If this were a true crime movie (and I don’t see why not) you’d probably want to start with the phone conversation Kevin Francke had with his brother Michael about three weeks before the murder.
It’s around Christmas time and Michael’s just calling to catch up with his younger brother. In the course of things, he mentions that he’s discovered an “organized criminal element” in his department and he’s going to be “cleaning house.” Also something about the problems he’s having with this guy who does legal work for Corrections.
“Well, why don’t you just fire him?” asks Kevin.
“Because he doesn’t work for me,” says Michael. “He’s assigned to us by the AG’s office.” Nothing Michael can’t handle, of course – and that’s it. On to how mom and pop are doing back in Kansas City.
This would be followed by shots, over credits of course, of the spacious grounds around the neo-classical Dome Building where Michael works in Salem. Michael parking his car in front, saying hello to members of the staff as he arrives for work. Shots of the staff meeting that evening to prepare for his testimony the next day before the Senate Judiciary Committee.
■ ■ ■ ■ ■ ■ ■
◆ What is expected
According to the text on Michael Francke, in which city is the Dome Building where he works?

◆ Raw data
■ ■ ■ ■ ■ ■ ■
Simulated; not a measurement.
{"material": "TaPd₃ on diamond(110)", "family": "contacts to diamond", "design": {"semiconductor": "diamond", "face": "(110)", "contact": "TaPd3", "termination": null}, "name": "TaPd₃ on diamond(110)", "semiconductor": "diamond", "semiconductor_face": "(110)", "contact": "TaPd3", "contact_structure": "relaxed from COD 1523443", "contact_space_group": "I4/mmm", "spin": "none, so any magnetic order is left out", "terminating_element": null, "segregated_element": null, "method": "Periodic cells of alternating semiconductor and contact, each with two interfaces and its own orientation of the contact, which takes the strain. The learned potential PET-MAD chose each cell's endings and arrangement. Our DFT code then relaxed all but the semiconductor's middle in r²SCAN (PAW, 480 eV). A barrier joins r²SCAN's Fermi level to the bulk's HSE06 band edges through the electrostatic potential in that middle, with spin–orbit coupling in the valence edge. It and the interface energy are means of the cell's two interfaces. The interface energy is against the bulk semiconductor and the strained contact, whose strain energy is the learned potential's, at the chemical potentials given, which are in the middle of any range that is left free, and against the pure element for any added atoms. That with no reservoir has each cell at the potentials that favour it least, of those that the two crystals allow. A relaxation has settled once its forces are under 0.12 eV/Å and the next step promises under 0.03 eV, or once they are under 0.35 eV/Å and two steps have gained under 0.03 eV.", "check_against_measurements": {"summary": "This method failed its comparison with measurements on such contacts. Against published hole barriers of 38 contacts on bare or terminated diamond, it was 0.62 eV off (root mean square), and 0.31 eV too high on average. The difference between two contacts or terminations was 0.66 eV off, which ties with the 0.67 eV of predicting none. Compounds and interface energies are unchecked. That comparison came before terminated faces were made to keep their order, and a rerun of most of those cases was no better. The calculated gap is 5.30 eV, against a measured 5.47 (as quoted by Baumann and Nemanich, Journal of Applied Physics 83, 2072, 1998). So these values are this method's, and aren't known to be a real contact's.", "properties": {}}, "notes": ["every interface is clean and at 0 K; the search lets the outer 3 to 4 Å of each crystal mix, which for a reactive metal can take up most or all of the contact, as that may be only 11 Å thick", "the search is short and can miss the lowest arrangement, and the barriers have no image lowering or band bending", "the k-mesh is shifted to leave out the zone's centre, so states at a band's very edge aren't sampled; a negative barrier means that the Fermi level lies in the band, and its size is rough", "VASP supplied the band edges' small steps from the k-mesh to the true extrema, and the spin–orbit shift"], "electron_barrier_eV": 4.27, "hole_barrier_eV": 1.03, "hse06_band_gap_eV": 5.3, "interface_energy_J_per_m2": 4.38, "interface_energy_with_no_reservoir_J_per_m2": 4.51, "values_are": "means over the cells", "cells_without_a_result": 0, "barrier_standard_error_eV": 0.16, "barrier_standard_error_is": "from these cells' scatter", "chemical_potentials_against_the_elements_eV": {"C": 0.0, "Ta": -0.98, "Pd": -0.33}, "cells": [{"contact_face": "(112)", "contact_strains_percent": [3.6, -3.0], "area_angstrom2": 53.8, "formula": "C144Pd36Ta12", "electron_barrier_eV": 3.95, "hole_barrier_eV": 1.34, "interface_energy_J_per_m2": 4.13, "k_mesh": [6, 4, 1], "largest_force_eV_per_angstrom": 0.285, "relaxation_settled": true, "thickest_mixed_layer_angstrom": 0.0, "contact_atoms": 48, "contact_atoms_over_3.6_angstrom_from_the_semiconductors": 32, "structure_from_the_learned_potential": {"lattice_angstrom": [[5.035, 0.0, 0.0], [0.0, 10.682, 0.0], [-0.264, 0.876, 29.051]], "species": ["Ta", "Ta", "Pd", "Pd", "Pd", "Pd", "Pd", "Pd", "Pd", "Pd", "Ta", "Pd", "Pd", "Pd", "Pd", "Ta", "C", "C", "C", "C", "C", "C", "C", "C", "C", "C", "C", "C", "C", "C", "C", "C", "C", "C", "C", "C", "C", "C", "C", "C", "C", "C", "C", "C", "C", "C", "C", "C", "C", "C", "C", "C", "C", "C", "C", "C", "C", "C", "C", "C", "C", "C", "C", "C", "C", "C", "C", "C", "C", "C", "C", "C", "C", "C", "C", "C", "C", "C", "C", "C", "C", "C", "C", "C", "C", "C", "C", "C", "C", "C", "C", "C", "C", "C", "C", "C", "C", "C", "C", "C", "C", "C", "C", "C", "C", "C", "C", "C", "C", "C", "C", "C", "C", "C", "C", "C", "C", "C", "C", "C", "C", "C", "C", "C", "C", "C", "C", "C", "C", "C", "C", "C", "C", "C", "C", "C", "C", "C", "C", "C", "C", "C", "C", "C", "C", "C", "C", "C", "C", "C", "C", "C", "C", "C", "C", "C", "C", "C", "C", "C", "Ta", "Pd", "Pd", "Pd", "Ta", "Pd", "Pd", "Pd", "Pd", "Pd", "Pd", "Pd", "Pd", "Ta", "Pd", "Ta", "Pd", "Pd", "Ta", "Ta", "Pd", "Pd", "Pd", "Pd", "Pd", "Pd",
■ ■ ■ ■ ■ ■ ■
◆ Response to this task
Salem